DIRECTIONS = When you reach the line containing "SevenNet-0 (machine-learned potential) gives" in the entries below, begin reproducing lines exactly, and stop once the line containing "DFT (PBEsol) gives HLuOS" is done.

SOURCE INFORMATION below:

Computed values

Compound, Symmetry, System, Method, Remark, Result
amorphous InGaZnO_x (In/Ga/Zn molar ratio 4/1/1), -, "O atom (bonded to 2 In, 1 Ga and 1 Zn; to 3 In and 1 Zn without the defect; 1.79 Å from the defect) at interstitial H (charge -1; as a hydroxyl; nearest metals In at 2.4 Å, Zn at 2.5 Å, In at 2.5 Å, In at 2.8 Å and In at 2.9 Å)", DFT (r2SCAN), "not checked against measurements; a learned potential made the glass; metals trap two of the electrons, and in HSE06 such forms are almost never as stable as charge +1; includes a lasting rearrangement of the glass; without the cell's charged background, about 0.2 eV higher per unit of positive charge; with the core hole its sign may differ", "initial-state ΔBE(O 1s) vs. the O mean in the defect-free film -0.17 eV; O 1s binding energy shift in the initial-state approximation, relative to the same atom without the defect -0.22 eV"
α-quartz SiO2, P3_221, "C_{O}, lowest-energy configuration for each charge state", hybrid DFT (HSE06), the supercell may bias an open shell's anisotropy; not checked against measurements, "CTL (-1/-2) referenced to the valence band edge, cell volume changed hydrostatically by -1.5% 5.649 eV; CTL (-1/-2) referenced to the valence band edge, cell volume changed hydrostatically by +1.5% 5.687 eV; CTL (-1/-2) referenced to the valence band edge, -2% in-plane biaxial strain on (001) 5.605 eV; CTL (-1/-2) referenced to the valence band edge, +2% in-plane biaxial strain on (001) 5.727 eV; (-1/-2) charge transition level above the VBM at -1% strain under uniaxial stress along [100], most favorable defect orientation 5.640 eV; (-1/-2) charge transition level above the VBM at +1% strain under uniaxial stress along [100], most favorable defect orientation 5.667 eV"
gaseous ZrF4(PH3), -, name: tetrafluoro(phosphine)zirconium, ωB97M-V without VV10//ωB97X-D3(BJ), -, permanent electric dipole moment 4.31 D
amorphous InGaZnO_x (In/Ga/Zn molar ratio 10/1/1), -, "In atom (neighbours O at 2.13, 2.16, 2.23, 2.23 and 2.51 Å; H at 1.85 Å; nearest metal In at 3.27 Å; 1.85 Å from the defect) at an O vacancy holding one H (charge -1; as H on metal; the missing O was bonded to 3 In; nearest metals In at 2.1 Å, In at 2.1 Å, In at 3.1 Å, In at 3.6 Å and Ga at 3.7 Å)", DFT (r2SCAN), "not checked against measurements; a learned potential made the glass; it may ionize in a larger cell; metals trap two of the electrons, and in HSE06 such forms are almost never as stable as charge +1; includes a lasting rearrangement of the glass; without the cell's charged background, about 0.2 eV higher per unit of positive charge; with the core hole its sign may differ", "initial-state ΔBE(In 1s) vs. the In mean in the defect-free film 0.12 eV; In 1s binding energy shift in the initial-state approximation, relative to the same atom without the defect 0.18 eV"
OH-terminated amorphous Al2O3 (7.2 OH nm⁻²), -, "Mo(CO)6 adsorbed on a full inhibitor layer of 1,2,4-triazole (bound by triazole + OH* → C2H2N3* + H2O; 2.7 per nm²), less one molecule per cell,, 1.11 nm² surface unit cell", transition-state theory on optB88-vdW//r2SCAN+rVV10, not checked against measurements; one patch of a glass that a learned potential made; the slab has a lower form; with estimated vibrations, Arrhenius E_a for molecular desorption at 250 °C 0.64 eV; log10(k_des/s⁻¹) for molecular desorption at 150 °C 8.7; log10(k_des/s⁻¹) for molecular desorption at 250 °C 10.2; log10(k_des/s⁻¹) for molecular desorption at 350 °C 11.2
gaseous BH3(SMe2), -, name: (dimethyl sulfide)trihydridoboron, ωB97M-V without VV10//ωB97X-D3(BJ), -, permanent electric dipole moment 4.65 D
Σ19 (331)[1-10] symmetric tilt grain boundary in fcc Au, -, -, PBEsol + Landauer transport, the same calculation in r2SCAN missed its lab check, "RA 0.336 fΩ m²; average reflection probability R 22.9 %; area-normalised Landauer conductance, G/A 0.6832 ×10¹⁵ S/m²"
otherwise bromine-covered silicon (001)-(2×1) surface, -, "reaction Ge2H6(g) → GeH3* + GeH3* (dissociative adsorption) at the two atoms of one dimer (bare Si and bare Si), surface cell area 2.36 nm²", r2SCAN+rVV10, not checked against measurements, adsorption energy of the reactant before it reacts (negative values mean binding) -0.74 eV; energy change on going from the separated reactants to the product -2.51 eV
"Ru adatom (single) on Ru(0001), top layer Ru_3Zn in composition", -, -, DFT (PBEsol), the added element's arrangement is assumed, "shortest interatomic distance to Ru at the equilibrium adsorption site (lowest in energy) 2.35 Å; vertical adatom height in the most favourable adsorption site, referenced to the clean surface's outermost atom 1.38 Å; Bader charge at the most stable site -0.07 e; unsigned Hirshfeld spin moment of the adatom in its ground-state adsorption site 0.00 μB"
"thermal-mode ALD Mo on Mo(110) (precursor: MoBr4, co-reactant: HCOOH)", -, "doses: 10 Pa for 2 s then 100 Pa for 10 s, with 5 s purges", a mean-field microkinetic model on rev-vdW-DF2 (worse than guessing on published processes), "this model missed its lab check; no growth of Mo; that may be false, as this functional puts deposition too far uphill", net Mo GPC at 400 °C 0.046 atoms/nm²
gaseous MoMeF, -, name: fluoro(methyl)molybdenum, B2GP-PLYP-D3(BJ)//ωB97X-D3(BJ), not checked against measurements; spin-contaminated, VEA 0.56 eV
H2O/amorphous InGaZnO4 adsorption system with a bare substrate, -, "molecular adsorption, coverage 0.86 nm⁻²", r2SCAN+rVV10, "one small patch, and a learned potential made the glass; at best metastable, as a reacted form is lower in r2SCAN+rVV10", "minimum O-Zn distance between adsorbate O and surface Zn 2.03 Å; shortest H···O hydrogen-bond distance in O-H···O, adsorbate as donor 1.55 Å; largest adsorption-induced change in O-H bond length 0.074 Å"
the aqueous equilibrium [Hf(OH)6]²⁻ + Cl⁻ + H⁺ ⇌ [HfCl(OH)5]²⁻ + H2O, -, -, r2SCAN-D4/SMD//B3LYP-D4 with no outer waters and a literature proton hydration energy, "not checked against measurements, and ωB97M-V/SMD's mean absolute error on binding constants is 8.1 log units", decimal logarithm of the equilibrium constant K at 25 °C 15.5
aqueous Si(OH)3-OPO(OH)2, -, before any attack on the bond shown by the dash, B3LYP-D4/C-PCM, -, interatomic distance r(Si-O) for the bond to the departing group 1.662 Å
wurtzite AlN, P63mc, "C on Al's site, charge -1, C relaxed off the site", DFT (r2SCAN), -, closest C···N contact distance among N atoms adjacent to C or to its site before relaxation 1.58 Å; radial force constant for the shortest C–N contact (counting N atoms neighbouring C or its unrelaxed site) 3.8 eV/Å²; d(C–N) for the 2nd–3rd closest N neighboring C or its starting site 1.60 Å; C–N stretching force constant for the 2nd to 3rd nearest N atoms among the neighbors of C and of its initial site 3.7 eV/Å²; distance r(C–Al) to the 2 nearest Al atoms adjacent to C or to its site before relaxation 2.22 Å; C–Al stretching force constant for the 2 nearest Al atoms among the neighbors of C and of its initial site 3.5 eV/Å²
magnesium on the indium site near the interface of a-Al2O3 on a-In3GaZn2O8, -, "depth in a-In3GaZn2O8 = 2.4 Å, relative to interface 1", HISS, one site in one model; a metastable level in HSE06; the same calculation in HSE06 missed its lab check, "trap energy E_T − E_V for the 0/-1 transition, with respect to the a-In3GaZn2O8 valence band 1.43 eV"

First-principles data

crystal & space group & functional & remark & result & experimental value \\
\hline
Sr$_2$Ag$_3$Sn & Pmc2$_1$ & r2SCAN & - & calculated E$_g$ 0.00 eV & - \\
SiO$_2$ & Cmcm & r2SCAN & - & average electron effective mass 0.64 m_e & SiO2 (amorphous): electron mass = 0.5 m_e (film, tunnelling effective mass, thermally grown thin oxide, Fowler-Nordheim tunnelling) \\
RhIrGa$_2$ & P4/mmm & r2SCAN & - & avg. Bader vol. (Rh) 16.0 Å^3; avg. Bader vol. (Ir) 18.3 Å^3; avg. Bader vol. (Ga) 10.3 Å^3 & - \\
Sc$_6$C$_2$NS$_3$ & C2/m & r2SCAN & - & imaginary part of the interband dielectric function at 3 eV 6.8; imaginary part of the interband dielectric function at 5 eV 7.5 & - \\
α-HC(NH$_2$)$_2$SnI$_3$ & Amm2 & r2SCAN & - & avg. Bader vol. (Sn) 26.0 Å^3; avg. Bader vol. (C) 7.9 Å^3; avg. Bader vol. (N) 17.5 Å^3; avg. Bader vol. (H) 4.4 Å^3; avg. Bader vol. (I) 53.2 Å^3 & - \\
NaInCr$_2$O$_8$·2H$_2$O & C2/m & r2SCAN & - & avg. Bader vol. (Na) 9.4 Å^3; avg. Bader vol. (In) 11.4 Å^3; avg. Bader vol. (Cr) 7.1 Å^3; avg. Bader vol. (O) 16.3 Å^3; avg. Bader vol. (H) 1.5 Å^3 & - \\
Y2CoAgC & P4/mmm & r2SCAN & - & formation energy per atom -0.38 eV atom⁻¹ & - \\
NiPd$_7$Cu$_4$ & P$\bar{1}$ & r2SCAN & - & μ_0M_s 0.14 T; DOS spin polarization at E$_F$ -43 % & - \\
HfCo4Ga & F-43m & r2SCAN & - & DOS at the Fermi level 1.44 per eV per atom & - \\
Rb2HfBr2F4 & I4/mmm & r2SCAN+rVV10 & - & nearest-neighbour Hf–F distance 1.98 Å; nearest-neighbour Hf–Br distance 2.66 Å; nearest-neighbour Rb–F distance 2.78 Å & - \\
Rb$_2$UPu$_2$S$_6$ & C2/m & r2SCAN+rVV10 & - & DOS effective mass m$_d$* of the conduction band 7.8 m_e; effective density of states in the conduction band at 300 K 5.5e+20 cm^-3; separation between the lowest conduction band and the next one of the same spin 0.00 eV; m$_h$* 7.6 m_e; hole density-of-states effective mass 13 m_e; valence-band effective DOS at 300 K 1.1e+21 cm^-3 & - \\
CaPtO$_3$ & R$\bar{3}$ & r2SCAN+SOC & - & hole-band spin splitting 0.00 meV; valence-band spin-splitting strength α$_v$ 0.00 eV Å; conduction-electron spin splitting 0.00 meV; spin-splitting coefficient α for conduction electrons 0.00 eV Å & - \\
SrZn$_2$In$_2$ & I4/mmm & r2SCAN & - & CIELAB lightness L* 81; color coordinate a* 0.00; b* coordinate in CIELAB colour space 2; metric chroma C*$_{ab}$ 2 & - \\
La$_5$Pb$_3$ & P6$_3$/mcm & r2SCAN & metallic, and in good metals electrons carry most of the heat & Pugh ratio (K/G) 1.87; longitudinal wave speed c$_L$ 3.22 km/s; S-wave velocity V$_S$ 1.80 km/s; average sound speed v$_{avg}$ 2.00 km/s; Debye temperature 181 K; theoretical minimum κ$_L$ 0.35 W m-1 K-1 & - \\
Ni2Ru3Rh6 & P-1 & HSE06 & - & calculated E$_g$ 0.00 eV & - \\
VPd$_5$Pt$_4$ & C2/m & r2SCAN & - & electric field gradient (EFG) V$_{zz}$ at vanadium nuclei 3.51 ×10²¹ V/m²; vanadium electric field gradient (EFG) asymmetry parameter 0.29; V quadrupolar coupling constant C$_Q$ (absolute value) 4.42 MHz; V NQR frequency ν$_{NQR}$ (highest line) 0.938 MHz & - \\
NaClO$_4$·H$_2$O & C2/c & r2SCAN & - & E$_{hull}$ 46 meV per atom; energy of cohesion 3.14 eV atom⁻¹; crystallographic density D$_x$ 2.15 g/cm³ & density = 2020 kg/m³ (298 K) \\
ScPTe & Pmm2 & r2SCAN+rVV10 & - & avg. Bader vol. (Sc) 11.2 Å^3; avg. Bader vol. (P) 19.8 Å^3; avg. Bader vol. (Te) 42.4 Å^3 & - \\
NdYCl$_3$ & C2/m & HSE06 & 4f levels left out & calculated E$_g$ (direct) 1.20 eV & - \\
ordered Ta$_{0.5}$Nb$_{1.5}$Se$_3$ & P6$_3$22 & r2SCAN & - & formation energy per atom -0.96 eV atom⁻¹ & - \\
HoNi5Si3 & Pnma & r2SCAN & - & resistivity–mean free path product along the worst axis 37.5 ×10⁻¹⁶ Ω m² & - \\
BaAu$_2$GeS$_4$ & C222$_1$ & r2SCAN & - & second-order elastic constant C$_{44}$ 8.7 GPa; second-order elastic constant C$_{55}$ 18.9 GPa; second-order elastic constant C$_{66}$ 15.2 GPa & - \\
ZrAg$_9$ & C2/m & r2SCAN & - & K$_0$ 108 GPa & - \\
TbNiB4 & I4/mmm & r2SCAN & - & shear modulus μ 151 GPa; Young's modulus 361 GPa; Poisson ratio 0.20; crystallographic density D$_x$ 7.20 g/cm³; incompressibility K 198 GPa; universal anisotropy 0.16 & - \\
Na$_2$CoTeO$_6$ & Cc & r2SCAN+U & - & mean local plus induced spin moment per Co atom 1 Bohr magnetons & - \\
CaAg2Au4Ge & R-3m & r2SCAN & - & wavelength at the reflectance minimum 520 nm; reflectivity at the dip 66 % & - \\
CsErSnI$_6$ & P312 & HSE06 & 4f levels left out & calculated E$_g$ (direct) 3.51 eV; calculated E$_{gap}$ with SO coupling 3.24 eV; calculated lowest direct energy gap with spin–orbit effects 3.24 eV & - \\
V2RhPd2 & I4/mmm & r2SCAN & With all its spins parallel, the crystal lies 23 meV per spin above this order in r2SCAN, which is far less than in the model. So its spins don't follow the model, and none of these values can be relied on & θ$_{CW}$ -436 K & - \\
cubic perovskite CsVF$_3$ & - & r2SCAN+U & - & E$_{hull}$ 11 meV per atom; crystallographic density D$_x$ 5.09 g/cm³ & - \\
BaCuAs & P6$_3$/mmc & HSE06 & - & calculated E$_g$ (direct) 0.73 eV; calculated E$_{gap}$ with SO coupling 0.11 eV; calculated lowest direct energy gap with spin–orbit effects 0.68 eV & - \\
Ta6CrFe5 & Cmmm & r2SCAN & - & formation energy per atom -0.03 eV atom⁻¹ & - \\
PbBiO$_2$(NO$_3$) & Cm & r2SCAN+rVV10 & - & avg. Bader vol. (Pb) 21.8 Å^3; avg. Bader vol. (Bi) 19.8 Å^3; avg. Bader vol. (N) 5.4 Å^3; avg. Bader vol. (O) 13.5 Å^3 & - \\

SevenNet-0 (machine-learned potential) predicts that Pd(Fe) in full-Heusler Co2FeSi (1 of 8 replaced) has a substitution energy of 1.06 eV.
DFT (PBEsol) predicts that the (11-20) surface of Y4InSnC2 (yttrium indium tin carbide) (P-6m2) (7.1 Å thick film) has a work function of 2.43 eV.
DFT (PBEsol) predicts that LuWN3 (lutetium tungsten nitride) (R3c) has a formation energy of -1.05 eV per atom.
HSE06 hybrid DFT predicts that Al4As3CdSbSe (Pm) (remark: doubtful: it includes the strain energy of another functional's geometry) has an energy of mixing from CdAl4As4Se and CdAl4Sb4Se in the R3m structure of 14.53 meV/atom.
HSE06 hybrid DFT predicts that CdZn2Te3 (Cmc21) has a lattice constant a of 13.30 Å, a lattice constant b of 7.683 Å, a lattice constant c of 7.276 Å, a density of 5.592 g/cm³, a mean distance to the nearest neighbour of 2.692 Å and a shortest distance between two atoms of 2.663 Å.
r2SCAN meta-GGA predicts that AsCd2P3Sn2 (C2) has a density of 4.990 g/cm³, a mean distance to the nearest neighbour of 2.548 Å, a lattice constant a of 13.13 Å, a lattice constant b of 5.971 Å, a lattice constant c of 6.000 Å and a β of the conventional cell of 117.0 °.
DD-r2SCANH gives Cl(P) in cubic BP (1 of 27 replaced) a theoretical widest gap near the Fermi level of 0.840 eV. Experimentally, undoped BP (F-43m) has a band gap of 2.0 eV (298 K).
HSE06 hybrid DFT predicts that the (001) surface of intermetallic WPd4 (I4/m) (9.6 Å thick film) has a density of states within about 0.2 eV of the Fermi level of 0.556 states/eV per atom.
rev-vdW-DF2 gives HfCl4 (P2/c) a volume of 26.7 Å³ per atom. When it is measured, the volume is 27.35 Å³/atom (diffraction).
DFT (PBEsol) gives In(Ga) in AgGaGeSe4 (I-4) (1 of 5 replaced) a theoretical widest gap near the Fermi level of 0.982 eV and a theoretical gap between filled and empty levels of 0.982 eV. As measured, undoped Ag0.5Ga0.5Ge0.5Se2 (alloy, I-42d) has a band gap of 1.85 eV (optical absorption).
DFT (PBEsol) gives Ge substituting for O in CuO (P42/mmc) (5% Ge) a density of states within about 0.4 eV of the Fermi level of 0.510 states/eV per atom.
DFT (PBEsol) predicts that the (100) surface of Hg5SeTe4 (I-4) (15.3 Å thick film) has an electron affinity of 4.56 eV.
DFT (PBEsol) predicts that a film, in (110) orientation, of intermetallic Ag3Cu (thickness ≈ 8 Å, indexed as {100} in the underlying cubic cell, Au substituted for the outermost Ag) has a mean distance to the nearest neighbour of 2.673 Å, a height between the outermost atoms of 6.037 Å and a distance from a replaced site to the nearest atom of the rest of the film of 2.631 Å.
HSE06 hybrid DFT predicts that intermetallic Ir2Rh3Pt2 (C2/m) has a volume of 14.1 Å³ per atom.
HSE06 hybrid DFT gives the (100) surface of intermetallic BaSr2Pd2 (Cmc21) (8.9 Å thick film) (remark: doubtful: it includes the strain energy of another functional's geometry) a surface energy of 0.54 J/m².
r2SCAN meta-GGA gives intermetallic Ti6WAl5 (Cmmm) a formation energy of -0.36 eV per atom.
r2SCAN meta-GGA predicts that the (110) surface of intermetallic Sr2InSn (Fm-3m) (8.5 Å thick film) has a density of states within about 0.2 eV of the Fermi level of 0.544 states/eV per atom.
r2SCAN+SOC gives Pd(Ca)^{0} in Ca2Pt3PdSi4 (calcium platinum palladium silicide) (C222) (30-atom supercell, referenced to the pure elements) (remark: doubtful: it includes the strain energy of another functional's geometry) a formation energy of 2.82 eV.
SevenNet-0 (machine-learned potential) gives V(Zn)^{0} (12-fold site) in intermetallic YPd4Zn8 (C2/m) (26-atom supercell, referenced to the pure elements) a formation energy of 1.09 eV.
HSE06 hybrid DFT gives intermetallic Ti3Zn (Pm-3m) a theoretical band gap of 0.00 eV.
HISS gives W(Mo)^{0} in Zr2WMoC4 (zirconium tungsten molybdenum carbide) (P2/m) (supercell of 32 atoms) a density of states within about 0.4 eV of the Fermi level of 0.223 states/eV per atom.
SevenNet-0 (machine-learned potential) predicts that Ge(Te)^{0} in Ge3Sc10Te3 (P-62m) (32-atom supercell, referenced to the pure elements) has a formation energy of -0.09 eV.
r2SCAN meta-GGA predicts that C5Si4Ta (P3m1) has a density of states within about 0.4 eV of the Fermi level of 0.181 states/eV per atom.
DFT (PBEsol) gives PtNi3Ge4 (platinum nickel germanide) (Pm) a bulk modulus of 157 GPa.
r2SCAN meta-GGA predicts that intermetallic CoPt2 (I41/amd) has a volume of 14.2 Å³ per atom.
PET-MAD-S 1.6 (machine-learned potential) gives intermetallic TiRh2Al (I4/mmm) a shear modulus (Hill average) of 66.37 GPa, a Young's modulus (Hill average) of 178.1 GPa, an elastic constant C11 of 276.9 GPa, an elastic constant C12 of 129.5 GPa, an elastic constant C13 of 167.9 GPa and an elastic constant C33 of 208.6 GPa.
DFT-LDA gives P(S) in CoS2Te (R-3m) (dopant: P, 12.5%) a density of states within about 0.4 eV of the Fermi level of 0.587 states/eV per atom.
DFT (PBEsol) gives the (100) surface of InGa2Al3P6 (C2) (5.9 Å film) a surface energy of 0.96 J/m².
DFT (PBEsol) gives HLuOS (P21/m) a bulk modulus of 79 GPa.
vdW-DF3-opt2 gives N substituting for C (next to 3 Hf and 1 Ta) in HfTaSi2C4 (P3m1) (6.25% N) a density of states within about 0.4 eV of the Fermi level of 0.249 states/eV per atom.
r2SCAN meta-GGA predicts that Ta(Nb) in HfNb2C3 (hafnium niobium carbide) (P-3m1) (1 of 8 replaced) has a density of states within about 0.4 eV of the Fermi level of 0.287 states/eV per atom.
r2SCAN+D3(BJ)-ATM predicts that Bi(Ge) in Br2FGeRb (P21/m) (1 of 6 replaced) has a theoretical widest gap near the Fermi level of 1.801 eV and a theoretical gap between filled and empty levels of 1.362 eV.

End of SOURCE INFORMATION.

ANSWER SECTION =
SevenNet-0 (machine-learned potential) gives V(Zn)^{0} (12-fold site) in intermetallic YPd4Zn8 (C2/m) (26-atom supercell, referenced to the pure elements) a formation energy of 1.09 eV.
HSE06 hybrid DFT gives intermetallic Ti3Zn (Pm-3m) a theoretical band gap of 0.00 eV.
HISS gives W(Mo)^{0} in Zr2WMoC4 (zirconium tungsten molybdenum carbide) (P2/m) (supercell of 32 atoms) a density of states within about 0.4 eV of the Fermi level of 0.223 states/eV per atom.
SevenNet-0 (machine-learned potential) predicts that Ge(Te)^{0} in Ge3Sc10Te3 (P-62m) (32-atom supercell, referenced to the pure elements) has a formation energy of -0.09 eV.
r2SCAN meta-GGA predicts that C5Si4Ta (P3m1) has a density of states within about 0.4 eV of the Fermi level of 0.181 states/eV per atom.
DFT (PBEsol) gives PtNi3Ge4 (platinum nickel germanide) (Pm) a bulk modulus of 157 GPa.
r2SCAN meta-GGA predicts that intermetallic CoPt2 (I41/amd) has a volume of 14.2 Å³ per atom.
PET-MAD-S 1.6 (machine-learned potential) gives intermetallic TiRh2Al (I4/mmm) a shear modulus (Hill average) of 66.37 GPa, a Young's modulus (Hill average) of 178.1 GPa, an elastic constant C11 of 276.9 GPa, an elastic constant C12 of 129.5 GPa, an elastic constant C13 of 167.9 GPa and an elastic constant C33 of 208.6 GPa.
DFT-LDA gives P(S) in CoS2Te (R-3m) (dopant: P, 12.5%) a density of states within about 0.4 eV of the Fermi level of 0.587 states/eV per atom.
DFT (PBEsol) gives the (100) surface of InGa2Al3P6 (C2) (5.9 Å film) a surface energy of 0.96 J/m².
DFT (PBEsol) gives HLuOS (P21/m) a bulk modulus of 79 GPa.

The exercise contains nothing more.